Description Sam Weinig 2021-06-21 16:53:31 PDT
A few places in WebCore use builder.append(String::fromUTF8(...)) to add UTF8 content to a StringBuilder. This makes an extra String allocation per call and can be improved by adding a StringTypeAdapter for this use case to directly convert into the StringBuilder's buffer.

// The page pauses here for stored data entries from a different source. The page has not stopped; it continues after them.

{"compound": "the reaction Ru(EtCp)(dmpd)* → Ru(CH3C(CH)CHC(CH2)CH3)(EtCp)* + H* on Ru(0001) precovered with 1.3 dmpd per nm²", "system": "1.59 nm² cell, dmpd: 2,4-dimethylpentadienyl", "method": "RPBE//rev-vdW-DF2", "remark": "the reactant is unbound in this method, so this means little", "activation energy from the adsorbed reactant [eV]": 1.77}
{"compound": "amorphous SiO2 with 4.1 OH per nm²", "system": "reaction O-H* + SiH(NMe2)3 → O-SiH(NMe2)2* + HNMe2 (SiH(NMe2)3 = tris(dimethylamino)silane) at a full inhibitor layer of (dimethylamino)trimethylsilane (bound by SiMe3(NMe2) + H* → SiC3H9* + C2H7N; 2.8 per nm²), 1.45 nm² cell, gas at 10 Pa", "method": "transition-state theory on r2SCAN+rVV10", "remark": "not checked against measurements; a higher saddle may lie on the way; an unconfirmed saddle; one patch of a glass that a learned potential made; the slab has a lower form; with estimated vibrations", "Arrhenius activation energy for reaction from the adsorbed state (250 °C) [eV]": 2.20, "log10 of the frequency factor for reaction of the adsorbed molecule in s⁻¹ at 250 °C": 10.9, "lg(k/s⁻¹) for the reaction starting from the adsorbed state, 250 °C": -10.3, "decadic logarithm of the reaction probability per incident molecule at 250 °C": -23.7}
{"compound": "amorphous indium zinc oxide (In:Zn = 5:1 in atomic ratio) with interstitial hydrogen", "system": "174-atom sample no. 7", "method": "DD-PBE0 + transition-state theory with r2SCAN prefactors", "remark": "a learned potential made the glass; the activation energy is too high, to judge by measurements", "log₁₀(D / cm² s⁻¹) in charge state +1 at 100 °C": -16.9, "log₁₀(D / cm² s⁻¹) in charge state +1 at 200 °C": -13.9, "log₁₀(D / cm² s⁻¹) in charge state +1 at 300 °C": -11.9, "log₁₀(D / cm² s⁻¹) in charge state +1 at 400 °C": -10.5}
{"compound": "p(2×2) asymmetric-dimer reconstruction of clean Si(100)", "system": "C atom (bonded to O and S, and to Si of the surface) of intact adsorbed COS, coverage 0.85 per nm²", "method": "r2SCAN ΔSCF on r2SCAN+rVV10 geometries", "remark": "not checked against measurements; partly dissociated, with a bond stretched by over 18%", "initial-state part of the C 1s shift (relative to C bonded to O and S in gaseous COS) [eV]": -0.91}
{"compound": "free pair of neutral helium and palladium atoms", "system": "lowest electronic state found, relative to the separate atoms", "method": "scalar-relativistic PBE0", "remark": "not checked against measurements", "interaction potential at an internuclear distance of 0.3 Å [eV]": 811.6, "interaction potential at an internuclear distance of 0.35 Å [eV]": 562.4, "interaction potential at an internuclear distance of 0.4 Å [eV]": 395.0, "interaction potential at an internuclear distance of 0.45 Å [eV]": 281.8, "interaction potential at an internuclear distance of 0.5 Å [eV]": 204.3, "interaction potential at an internuclear distance of 0.6 Å [eV]": 112.5}
{"compound": "aqueous conversion of [Ca(HPO4)(H2O)7] (dodecahedral, singlet, ligand bound by 1 phosphoryl O, protonated at phosphoryl O) to [Ca(HPO4)(H2O)6] (pentagonal bipyramidal, singlet, ligand bound by 1 phosphoryl O, protonated at phosphoryl O)", "system": "balanced by liquid water; ligand, in any protonation state: phosphate", "method": "PBE0-D3(BJ)/SMD//B3LYP-D4 with no outer waters", "remark": "not checked against measurements", "standard-state Gibbs free energy change (25 °C) [kJ mol⁻¹]": -8.7}
{"compound": "Zn(C2H5)2 adsorbate on the bare Ti(0001) surface", "system": "coverage 0.84 per nm², intact", "method": "r2SCAN+rVV10", "remark": "the slab's magnetism is unchecked; the slab's magnetism is probably much exaggerated; at best metastable, as a reacted form is lower in r2SCAN+rVV10; some Bader basins are ill defined", "q_ads (Bader, net) [e]": -1.01}
{"compound": "free pair of neutral zirconium and palladium atoms", "system": "lowest electronic state found, spin-unrestricted", "method": "scalar-relativistic ωB97M-V", "remark": "unlike r2SCAN's", "net number of unpaired electrons at 0.45 Å": 2, "net number of unpaired electrons at 0.5 Å": 2}
{"compound": "C2H6 over fluorinated rutile TiO2(110) bearing F at 5.2 nm⁻² in terminal and 5.2 nm⁻² in bridging sites", "system": "coverage 0.87 per nm², intact", "method": "r2SCAN+rVV10", "remark": "not checked against measurements; depends on the slab's thickness; the surface is metastable, as it has a lower form", "adsorption energy, negative when adsorption is favourable [eV]": -0.21}
{"compound": "fragmentation pathway [LaCl2I]⁺ → LaClI + [Cl]⁺ (gas phase)", "method": "ωB97M-V//ωB97X-D3(BJ)", "remark": "not checked against measurements", "0 K dissociation energy [eV]": 9.30}
{"compound": "adsorbed CO on unpassivated Ge(100) with a p(2×2) buckled-dimer reconstruction", "system": "coverage 0.78 per nm², intact", "method": "rev-vdW-DF2//r2SCAN+rVV10", "remark": "the same calculation in r2SCAN+rVV10 missed its lab check", "adsorption energy, negative when adsorption is favourable [eV]": -0.65}
{"compound": "amorphous indium-zinc oxide (1:1 In:Zn)", "system": "O atom (neighbours Zn at 2.00 Å (which has 5 O), In at 2.21 Å (6 O), In at 2.24 Å (6 O), Zn at 2.36 Å (6 O); 2.41 Å from the defect) at interstitial H (charge 0; as H on metal; nearest metals Zn at 1.7 Å, In at 2.1 Å, In at 2.4 Å, In at 3.0 Å and In at 3.3 Å)", "method": "LAK on r2SCAN geometries", "remark": "a learned potential made the glass; the structure isn't a minimum in HSE06; this form is never the stable one in HSE06", "¹⁷O a_iso [MHz]": -38.5, "smallest-magnitude principal value of the ¹⁷O hyperfine tensor [MHz]": -13.0, "intermediate-magnitude principal component of the oxygen-17 hyperfine interaction [MHz]": -13.5, "¹⁷O hyperfine tensor eigenvalue of greatest magnitude [MHz]": -88.9}
{"compound": "octahedral-to-trigonal-bipyramidal conversion [ScF3(H2O)3] → [ScF3(H2O)2] in water (both S = 0)", "system": "balanced by liquid water", "method": "PBE0-D3(BJ)/SMD//B3LYP-D4 with no outer waters", "remark": "not checked against measurements", "standard-state Gibbs free energy change (25 °C) [kJ mol⁻¹]": 12.5}
{"compound": "CCHCHCCCHO* + O* -> CCHCHCCCO* + OH* on Ir (211)", "method": "optB88-vdW//rev-vdW-DF2", "remark": "the same calculation in rev-vdW-DF2 missed its lab check", "E_act vs. separately adsorbed reactants [eV]": 1.69}
{"compound": "rock-salt ZrN", "space_group": "Fm-3m", "system": "H migration by the interstitial mechanism, path: the lowest for long-range travel", "method": "DFT-PBEsol", "remark": "not checked against measurements", "migration barrier [eV]": 1.33, "migration volume (positive if pressure raises the barrier) [Å3]": 1.8, "lowest slope of migration energy vs. tensile biaxial strain in the (001) plane among hop orientations [meV/%]": -127, "maximum ∂Em/∂ε_biax over orientations, (001) plane, tensile strain positive [meV/%]": -9, "lowest (signed) strain coefficient of the migration energy among orientations, under uniaxial tension along [100] [meV/%]": -53, "largest (most positive) strain coefficient of the migration energy among orientations, under uniaxial tension along [100] [meV/%]": 46}
{"compound": "bare copper(111)", "system": "bis(ethylcyclopentadienyl)ruthenium adsorbed, 0.88 nm² cell, gas at 10 Pa", "method": "transition-state theory on r2SCAN+rVV10", "log10(equilibrium coverage) of the molecularly adsorbed species at 250 °C, as a fraction of sites and with reactions neglected": -2.4}
{"compound": "clean (100) surface of TiN", "system": "MoCl5 adsorbed on a full inhibitor layer of trimethoxy(phenyl)silane (bound by SiPh(OMe)3 → SiC8H11O2* + CH3O*; 1.1 per nm²), 1.78 nm² cell", "method": "transition-state theory on rev-vdW-DF2//r2SCAN+rVV10", "remark": "not checked against measurements; its electronic state is in doubt; with estimated vibrations", "activation energy of non-dissociative desorption at 400 °C (Arrhenius) [eV]": 6.05, "log10[k_des,mol (s⁻¹)] at 250 °C": -39.0, "log10[k_des,mol (s⁻¹)] at 400 °C": -26.0, "log10[k_des,mol (s⁻¹)] at 550 °C": -17.8}
{"compound": "OH adlayer on the N-terminated ε-TaN(10-11) surface", "system": "1.12 nm² cell", "method": "rev-vdW-DF2", "remark": "the surface itself rearranges; at best metastable in rev-vdW-DF2; a forced packing, past saturation", "WF at 14.3 per nm² [eV]": 4.53, "average QTAIM (Bader) charge per adsorbate at 14.3 nm⁻² [e]": -0.54}
{"compound": "bare W(110)", "system": "tetrakis(ethylmethylamido)hafnium adsorbed on a full inhibitor layer of butanethiol (bound by BuSH → C4H9* + S* + ½ H2; 2.7 per nm²), 1.48 nm² cell, gas at 10 Pa", "method": "transition-state theory on rev-vdW-DF2//r2SCAN+rVV10", "remark": "not checked against measurements; its electronic state is in doubt; with estimated vibrations", "log10(equilibrium coverage) of the molecularly adsorbed species at 250 °C, as a fraction of sites and with reactions neglected": -8.1}
{"compound": "Al", "space_group": "Fm-3m", "system": "randomly placed interstitial N atoms, 2.9 per 100 lattice sites", "method": "DFT-PBEsol", "density of states at the Fermi level [states/(eV atom)]": 0.39}
{"compound": "reduced-density amorphous InGaZnO4 (ρ = 4.75 g cm⁻³)", "system": "Ga atom (bonded to 5 O at 1.84 to 2.08 Å), defect-free, quenched sample 7", "method": "r2SCAN with semicore states", "remark": "such values missed their lab check; a learned potential made the glass", "quadrupole interaction constant C_Q of the ⁷¹Ga nucleus [MHz]": 15.2}
{"compound": "diffusion of the Co self-interstitial in bulk CoAl", "method": "DFT-r2SCAN", "remark": "this method missed its lab check; the host has moments that may be an artifact; not relaxed in its magnetic state", "migration energy [eV]": 0.58}
{"compound": "amorphous In-Ga-Zn oxide (In:Ga:Zn = 2:3:1)", "system": "O atom (bonded to 3 In; 3.03 Å from the defect) at an O vacancy holding two H (charge 0; as two H on metals; the missing O was bonded to 2 In, 1 Ga and 1 Zn; nearest metals In at 1.8 Å, Ga at 2.1 Å, Zn at 2.4 Å, In at 2.4 Å and In at 3.4 Å)", "method": "DFT-r2SCAN", "remark": "not checked against measurements; a learned potential made the glass; with the core hole its sign may differ", "initial-state O 1s binding energy relative to the average for oxygen in the defect-free film [eV]": -0.11, "initial-state O 1s core-level shift (CLS) from the same atom's binding energy in the pristine structure [eV]": 0.28}
{"compound": "amorphous Ga-Zn oxide (Ga:Zn = 1:1)", "system": "O atom (bonded to 1 Ga and 2 Zn; 2.60 Å from the defect) at an O vacancy holding one H (charge -1; as H on metal; the missing O was bonded to 2 Ga and 2 Zn; nearest metals Ga at 1.5 Å, Ga at 1.6 Å, Zn at 1.9 Å, Zn at 2.4 Å and Zn at 2.9 Å)", "method": "LAK on r2SCAN geometries", "remark": "such values missed their lab check; a learned potential made the glass; metals trap two of the electrons, and in HSE06 such forms are almost never as stable as charge +1", "C_Q(¹⁷O) [MHz]": 4.78}
{"compound": "gas-phase dissociative ionization e⁻ + RuMeCl → RuMe + Cl⁺ + 2 e⁻", "method": "ωB97M-V//ωB97X-D3(BJ)", "remark": "not checked against measurements; a ground state's spin is unsure", "thermochemical threshold at 0 K [eV]": 16.64}
{"compound": "ordered Hf0.5Zr0.5O2", "space_group": "Pc", "system": "antimony replacing hafnium, polar orthorhombic phase, Hf and Zr in alternate (001) planes, charge -2, spin 1/2, about C1 symmetry, nucleus: Zr with 7 O at 2.13 to 2.35 Å, with the most spin", "method": "DFT-HSE06", "remark": "not checked against measurements; this charge is never the stable one; a lower, rearranged state exists; the sign means little, as η is near 1", "CQ(⁹¹Zr) [MHz]": -24.6, "quadrupolar asymmetry parameter ηQ": 0.91}
{"compound": "bare β-Si3N4(0001)", "system": "surface Si atom (bonded to 3 N, and to P of the adsorbate; 0.1 Å below the adsorbate-free surface's top heavy atom) beside reacted PH3 (split into PH2 (on Si) and H (on N)), coverage 0.67 per nm²", "method": "r2SCAN+rVV10", "remark": "the surface is metastable, as it has a lower form; other products may be lower", "shortest Si-N bond distance [angstrom]": 1.64, "longest Si–N bond [angstrom]": 1.84, "interatomic distance of the Si-P bond (substrate to adsorbate) [angstrom]": 2.27}
{"compound": "an O vacancy with added F near the interface of amorphous HfO2 on amorphous In2O3", "system": "0.0 Å into the amorphous HfO2 from interface 1", "method": "HISS", "remark": "one site in one model; shallow levels aren't counted", "stable charge state q for any EF in the a-In2O3 gap [e]": 1}
{"compound": "PbS", "space_group": "Fm-3m", "system": "coherent twin boundary through the cations on (111), repeated every 31 Å", "method": "HSE06 on r2SCAN geometries", "remark": "not checked against measurements; a shift away from the gap comes only from the repetition", "calculated bandgap narrowing [eV]": -0.021, "VBM shift relative to the perfect crystal [eV]": -0.048, "CBM shift relative to the perfect crystal [eV]": -0.027}
{"compound": "amorphous In-Ga oxide (In:Ga = 2:1)", "system": "O atom (bonded to 3 In and 1 Ga; 3.25 Å from the defect) at interstitial H (charge -1; as H on metal; nearest metals In at 1.8 Å, In at 2.2 Å, Ga at 2.3 Å, In at 2.6 Å and Ga at 3.5 Å)", "method": "DFT-r2SCAN", "remark": "not checked against measurements; a learned potential made the glass; usually not the lowest form at this charge; without the cell's charged background, about 0.2 eV higher per unit of positive charge; with the core hole its sign may differ", "initial-state O 1s binding energy relative to the average for oxygen in the defect-free film [eV]": -0.06, "initial-state O 1s core-level shift (CLS) from the same atom's binding energy in the pristine structure [eV]": 0.03}
{"compound": "the reaction CH3C(CH)N* → CH3CCH* + N* on Co/Si-terminated CoSi(100)", "method": "rev-vdW-DF2", "TS C···N distance (bond cleavage) [angstrom]": 2.17, "TS imaginary mode frequency with a frozen slab (absolute value) [cm-1]": 263, "q_ads(TS), net Bader charge [e]": -2.33, "zero-point energy correction to the forward activation energy [eV]": -0.11}
{"compound": "amorphous indium gallium zinc oxide with an atomic ratio of In:Ga:Zn = 1:1:2", "system": "O atom (neighbours Ga at 1.87 Å (which has 4 O), Zn at 1.91 Å (5 O), In at 2.13 Å (4 O), Zn at 2.16 Å (3 O); 2.5 Å from the defect) at interstitial H (charge -1; as H on metal; nearest metals Zn at 1.7 Å, Zn at 1.9 Å, In at 2.2 Å, Zn at 2.7 Å and Ga at 3.5 Å)", "method": "LAK ΔSCF on r2SCAN geometries", "remark": "not checked against measurements; a learned potential made the glass; usually not the lowest form at this charge; without the cell's charged background, about 0.2 eV higher per unit of positive charge", "oxygen 1s core-level binding energy minus its mean value in the film without defects [eV]": 0.20}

Something like:

struct FromUTF8Converter {
    Span<const std::byte> buffer;
};

inline FromUTF8Converter fromUTF8(Span<const std::byte> buffer)
{
    return { buffer };
}

template<> class StringTypeAdapter<FromUTF8Converter, void> {
public:
    StringTypeAdapter(const FromUTF8Converter& converter)
        : m_converter { converter }
    {
        auto [utf16StringLength, isAllASCII] = computeUTF16StringLengthAreAllASCII(m_converter.buffer.data(), m_converter.buffer.size()) }

        m_utf16StringLength = utf16StringLength;
        m_isAllASCII = isAllASCII;
    }

    unsigned length() const
    { 
        if (m_isAllASCII)
            return m_converter.buffer.size();
        return m_utf16StringLength;
    }

    bool is8Bit() const { return m_isAllASCII; }
    
    void writeTo(LChar* destination) const
    {
        ASSERT(m_isAllASCII);
        memcpy(destination, m_converter.buffer.data(), m_converter.buffer.data() + m_converter.buffer.size(), );
    }

    void writeTo(UChar* destination) const
    {
        convertUTF8ToUTF16(m_converter.buffer.data(), m_converter.buffer.size(), destination, destination + m_utf16StringLength);
    }

private:
    const FromUTF8Converter& m_converter;
    unsigned m_utf16StringLength;
    bool m_isAllASCII;
};


...


builder.append(fromUTF8(data));
Comment 1 Darin Adler 2021-06-23 09:35:31 PDT
Great idea.
Comment 2 Darin Adler 2021-06-23 09:36:31 PDT
Once we do this we could use this with makeString too, so we don’t really need String::fromUTF8 any more (although of course we can keep it); using it with makeString is more flexible.
Comment 3 Radar WebKit Bug Importer 2021-06-28 16:54:16 PDT
<rdar://problem/79888871>
Comment 4 Sam Weinig 2021-07-05 08:55:52 PDT
Created attachment 432888 [details]
Patch